Work to complete - According to the text below about the Athenaeum's new exhibits, what is the title of Roberta Allen's exhibit in the Rotunda Gallery?

Document text -
════════════════
A pair of new exhibits at the Athenaeum Music & Arts Library may well expand your aesthetic awareness, and broaden your thought processes, too.

Israeli-born, L.A.-based sculptor Galia Linn references wabi-sabi in her site-specific installation “Inside,” which is on display not just inside the main gallery but outside on the patio as well.

“My sculptures ... are relics, objects that you might find in an excavation,” she writes. “Their purpose is at times clear and at times mysterious so you may find yourself creating your own narrative around their existence.”

Further inside, in the Rotunda Gallery, is “Thinking About Thought,” a selection of drawings and artist’s books by New York-based artist/writer Roberta Allen. The Athenaeum holds the complete collection of Allen’s artist’s books, most created in the 1970s.

“People don’t realize how difficult it is to get a complete set,” said executive director Erika Torri, who started collecting artist’s books in the late 1970s, and brought her passion to the Athenaeum. “Sometimes the hunt takes 10 years, or more. And we do a publication for each conceptual artist whose collection we own. Ed Ruscha was the first, in 2010, and Roberta will be No. 6.”
════════════════
Given records -
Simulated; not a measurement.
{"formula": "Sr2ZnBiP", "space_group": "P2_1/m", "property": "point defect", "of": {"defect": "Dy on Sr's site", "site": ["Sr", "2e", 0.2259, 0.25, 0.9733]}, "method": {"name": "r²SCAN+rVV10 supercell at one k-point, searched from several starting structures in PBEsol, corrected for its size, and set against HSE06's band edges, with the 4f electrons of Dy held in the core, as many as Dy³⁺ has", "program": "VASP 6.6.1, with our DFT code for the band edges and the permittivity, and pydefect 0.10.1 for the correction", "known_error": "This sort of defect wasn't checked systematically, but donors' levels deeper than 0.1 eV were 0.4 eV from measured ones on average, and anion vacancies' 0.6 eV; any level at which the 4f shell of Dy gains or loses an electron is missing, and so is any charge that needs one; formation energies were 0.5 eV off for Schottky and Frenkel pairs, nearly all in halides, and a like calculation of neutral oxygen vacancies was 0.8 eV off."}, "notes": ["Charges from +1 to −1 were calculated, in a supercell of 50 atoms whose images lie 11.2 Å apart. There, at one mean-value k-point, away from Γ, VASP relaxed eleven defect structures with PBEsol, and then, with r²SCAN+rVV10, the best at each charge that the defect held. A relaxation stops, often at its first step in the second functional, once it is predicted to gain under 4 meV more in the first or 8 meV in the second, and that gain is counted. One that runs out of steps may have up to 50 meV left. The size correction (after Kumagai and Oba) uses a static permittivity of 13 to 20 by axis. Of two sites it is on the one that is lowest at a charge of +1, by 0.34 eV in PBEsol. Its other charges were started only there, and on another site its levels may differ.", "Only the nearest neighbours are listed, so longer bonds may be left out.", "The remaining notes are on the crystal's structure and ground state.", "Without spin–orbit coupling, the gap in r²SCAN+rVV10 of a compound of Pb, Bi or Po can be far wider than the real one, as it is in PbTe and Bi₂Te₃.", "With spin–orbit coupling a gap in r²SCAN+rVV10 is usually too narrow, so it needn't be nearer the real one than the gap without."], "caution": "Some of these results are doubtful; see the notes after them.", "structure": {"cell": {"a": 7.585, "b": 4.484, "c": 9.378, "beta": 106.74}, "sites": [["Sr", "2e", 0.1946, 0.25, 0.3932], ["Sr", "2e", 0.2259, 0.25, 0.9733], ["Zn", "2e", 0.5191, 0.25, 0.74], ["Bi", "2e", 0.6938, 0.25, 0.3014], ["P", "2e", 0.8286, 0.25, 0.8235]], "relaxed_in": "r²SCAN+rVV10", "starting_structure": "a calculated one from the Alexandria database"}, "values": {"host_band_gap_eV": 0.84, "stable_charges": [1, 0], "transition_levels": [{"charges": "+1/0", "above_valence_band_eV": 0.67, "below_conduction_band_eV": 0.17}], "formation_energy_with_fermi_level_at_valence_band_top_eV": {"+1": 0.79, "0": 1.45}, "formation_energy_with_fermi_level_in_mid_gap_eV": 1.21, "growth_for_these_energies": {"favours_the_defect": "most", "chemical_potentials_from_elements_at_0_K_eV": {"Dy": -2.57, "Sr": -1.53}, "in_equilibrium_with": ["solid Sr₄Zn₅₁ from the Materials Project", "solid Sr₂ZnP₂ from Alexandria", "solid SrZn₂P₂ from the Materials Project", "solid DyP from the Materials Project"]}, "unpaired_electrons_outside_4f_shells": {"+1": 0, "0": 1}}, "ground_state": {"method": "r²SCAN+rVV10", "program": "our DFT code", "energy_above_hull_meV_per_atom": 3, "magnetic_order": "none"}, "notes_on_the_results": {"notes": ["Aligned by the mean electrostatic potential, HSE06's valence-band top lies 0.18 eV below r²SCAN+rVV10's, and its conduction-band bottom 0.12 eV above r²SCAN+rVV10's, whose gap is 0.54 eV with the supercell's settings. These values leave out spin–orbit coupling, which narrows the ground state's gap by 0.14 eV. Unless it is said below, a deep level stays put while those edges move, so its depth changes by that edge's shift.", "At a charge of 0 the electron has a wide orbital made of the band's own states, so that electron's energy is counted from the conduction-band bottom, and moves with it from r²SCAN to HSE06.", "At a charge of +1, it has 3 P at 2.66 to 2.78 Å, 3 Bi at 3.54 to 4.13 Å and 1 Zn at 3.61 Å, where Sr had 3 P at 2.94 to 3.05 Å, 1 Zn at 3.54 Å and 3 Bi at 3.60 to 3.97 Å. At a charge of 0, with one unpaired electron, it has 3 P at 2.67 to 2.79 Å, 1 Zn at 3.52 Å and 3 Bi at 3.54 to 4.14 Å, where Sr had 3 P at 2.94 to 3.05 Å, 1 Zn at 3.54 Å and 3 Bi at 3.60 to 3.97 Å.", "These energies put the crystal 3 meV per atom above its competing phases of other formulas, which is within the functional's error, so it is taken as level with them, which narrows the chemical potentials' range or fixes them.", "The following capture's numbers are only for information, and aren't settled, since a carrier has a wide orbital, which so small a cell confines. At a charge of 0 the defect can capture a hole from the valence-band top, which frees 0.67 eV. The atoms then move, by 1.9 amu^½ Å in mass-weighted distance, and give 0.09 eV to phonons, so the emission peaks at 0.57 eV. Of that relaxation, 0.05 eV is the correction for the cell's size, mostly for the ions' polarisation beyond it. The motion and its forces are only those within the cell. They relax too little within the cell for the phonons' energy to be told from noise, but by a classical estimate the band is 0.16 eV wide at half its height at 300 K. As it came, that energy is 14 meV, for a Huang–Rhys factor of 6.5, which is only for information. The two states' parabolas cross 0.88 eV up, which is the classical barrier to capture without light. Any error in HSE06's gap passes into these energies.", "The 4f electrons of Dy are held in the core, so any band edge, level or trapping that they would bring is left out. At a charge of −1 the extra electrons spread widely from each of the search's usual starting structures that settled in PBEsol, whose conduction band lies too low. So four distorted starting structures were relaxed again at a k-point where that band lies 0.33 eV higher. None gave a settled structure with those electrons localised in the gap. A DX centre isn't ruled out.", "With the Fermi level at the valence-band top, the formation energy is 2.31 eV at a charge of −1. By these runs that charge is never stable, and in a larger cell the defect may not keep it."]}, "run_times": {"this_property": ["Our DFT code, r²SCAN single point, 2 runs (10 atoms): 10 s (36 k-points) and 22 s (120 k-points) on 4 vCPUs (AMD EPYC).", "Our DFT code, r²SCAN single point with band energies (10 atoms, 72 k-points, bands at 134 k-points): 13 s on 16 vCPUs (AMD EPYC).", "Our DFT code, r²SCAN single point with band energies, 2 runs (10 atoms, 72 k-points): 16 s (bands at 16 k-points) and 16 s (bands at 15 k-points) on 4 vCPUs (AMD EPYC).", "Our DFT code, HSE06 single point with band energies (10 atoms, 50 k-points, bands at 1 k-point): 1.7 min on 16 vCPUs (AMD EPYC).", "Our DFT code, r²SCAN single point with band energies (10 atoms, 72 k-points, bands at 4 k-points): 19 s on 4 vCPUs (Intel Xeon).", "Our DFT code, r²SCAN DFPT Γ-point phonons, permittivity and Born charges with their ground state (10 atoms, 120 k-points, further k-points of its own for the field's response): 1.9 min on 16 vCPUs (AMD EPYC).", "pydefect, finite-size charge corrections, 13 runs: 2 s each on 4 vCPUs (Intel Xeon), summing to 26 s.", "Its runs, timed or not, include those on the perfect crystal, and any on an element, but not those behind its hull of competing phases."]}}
════════════════
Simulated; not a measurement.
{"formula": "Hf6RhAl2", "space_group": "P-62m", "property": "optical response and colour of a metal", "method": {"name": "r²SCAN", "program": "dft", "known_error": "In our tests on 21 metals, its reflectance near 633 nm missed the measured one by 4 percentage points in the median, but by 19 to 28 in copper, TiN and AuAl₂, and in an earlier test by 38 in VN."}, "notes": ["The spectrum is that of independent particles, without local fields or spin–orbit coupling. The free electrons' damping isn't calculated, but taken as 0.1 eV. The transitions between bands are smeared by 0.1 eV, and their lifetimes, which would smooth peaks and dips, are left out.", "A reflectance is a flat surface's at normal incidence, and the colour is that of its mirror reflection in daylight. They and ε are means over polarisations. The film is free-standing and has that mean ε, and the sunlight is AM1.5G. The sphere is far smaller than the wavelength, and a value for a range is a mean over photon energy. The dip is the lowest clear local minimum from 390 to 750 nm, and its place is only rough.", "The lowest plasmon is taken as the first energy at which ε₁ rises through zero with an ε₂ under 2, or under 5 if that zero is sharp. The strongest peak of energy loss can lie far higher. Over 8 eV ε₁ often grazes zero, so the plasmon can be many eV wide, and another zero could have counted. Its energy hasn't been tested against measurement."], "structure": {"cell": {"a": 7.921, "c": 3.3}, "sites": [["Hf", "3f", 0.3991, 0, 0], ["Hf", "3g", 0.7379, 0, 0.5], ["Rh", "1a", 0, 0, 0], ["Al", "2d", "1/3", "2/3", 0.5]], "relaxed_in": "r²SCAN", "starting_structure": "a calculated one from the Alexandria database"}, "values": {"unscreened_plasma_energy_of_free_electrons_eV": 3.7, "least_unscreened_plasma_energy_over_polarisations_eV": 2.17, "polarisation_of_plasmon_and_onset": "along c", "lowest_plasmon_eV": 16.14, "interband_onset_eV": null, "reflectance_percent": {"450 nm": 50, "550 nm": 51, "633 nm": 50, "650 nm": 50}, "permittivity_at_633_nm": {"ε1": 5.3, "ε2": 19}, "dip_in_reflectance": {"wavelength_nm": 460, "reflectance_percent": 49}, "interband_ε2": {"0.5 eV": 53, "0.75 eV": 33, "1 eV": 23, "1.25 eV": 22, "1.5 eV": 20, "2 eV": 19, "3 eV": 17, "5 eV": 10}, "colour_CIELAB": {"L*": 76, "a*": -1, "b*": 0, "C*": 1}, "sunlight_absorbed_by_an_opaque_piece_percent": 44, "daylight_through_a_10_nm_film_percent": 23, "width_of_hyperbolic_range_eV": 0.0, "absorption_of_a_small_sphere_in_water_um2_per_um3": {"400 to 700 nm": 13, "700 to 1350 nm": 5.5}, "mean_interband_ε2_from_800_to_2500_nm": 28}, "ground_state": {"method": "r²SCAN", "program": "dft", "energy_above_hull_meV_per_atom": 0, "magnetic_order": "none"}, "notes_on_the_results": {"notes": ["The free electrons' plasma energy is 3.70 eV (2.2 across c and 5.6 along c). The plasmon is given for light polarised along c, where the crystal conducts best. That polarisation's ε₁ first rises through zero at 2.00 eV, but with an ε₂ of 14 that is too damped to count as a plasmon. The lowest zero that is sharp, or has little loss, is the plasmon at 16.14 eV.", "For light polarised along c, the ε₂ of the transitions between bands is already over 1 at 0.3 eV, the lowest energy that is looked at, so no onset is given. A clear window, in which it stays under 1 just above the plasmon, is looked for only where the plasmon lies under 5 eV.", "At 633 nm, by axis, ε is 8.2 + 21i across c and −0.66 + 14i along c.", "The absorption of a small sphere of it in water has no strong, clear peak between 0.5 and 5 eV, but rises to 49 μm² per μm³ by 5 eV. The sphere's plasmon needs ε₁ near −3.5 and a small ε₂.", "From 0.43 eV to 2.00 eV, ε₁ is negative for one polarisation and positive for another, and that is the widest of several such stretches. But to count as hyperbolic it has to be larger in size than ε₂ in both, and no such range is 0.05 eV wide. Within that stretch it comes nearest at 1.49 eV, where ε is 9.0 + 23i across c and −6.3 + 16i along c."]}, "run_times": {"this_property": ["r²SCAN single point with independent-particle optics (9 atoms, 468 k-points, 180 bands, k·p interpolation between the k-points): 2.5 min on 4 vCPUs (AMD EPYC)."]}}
════════════════
Your solution - The exhibit is titled “Thinking About Thought.”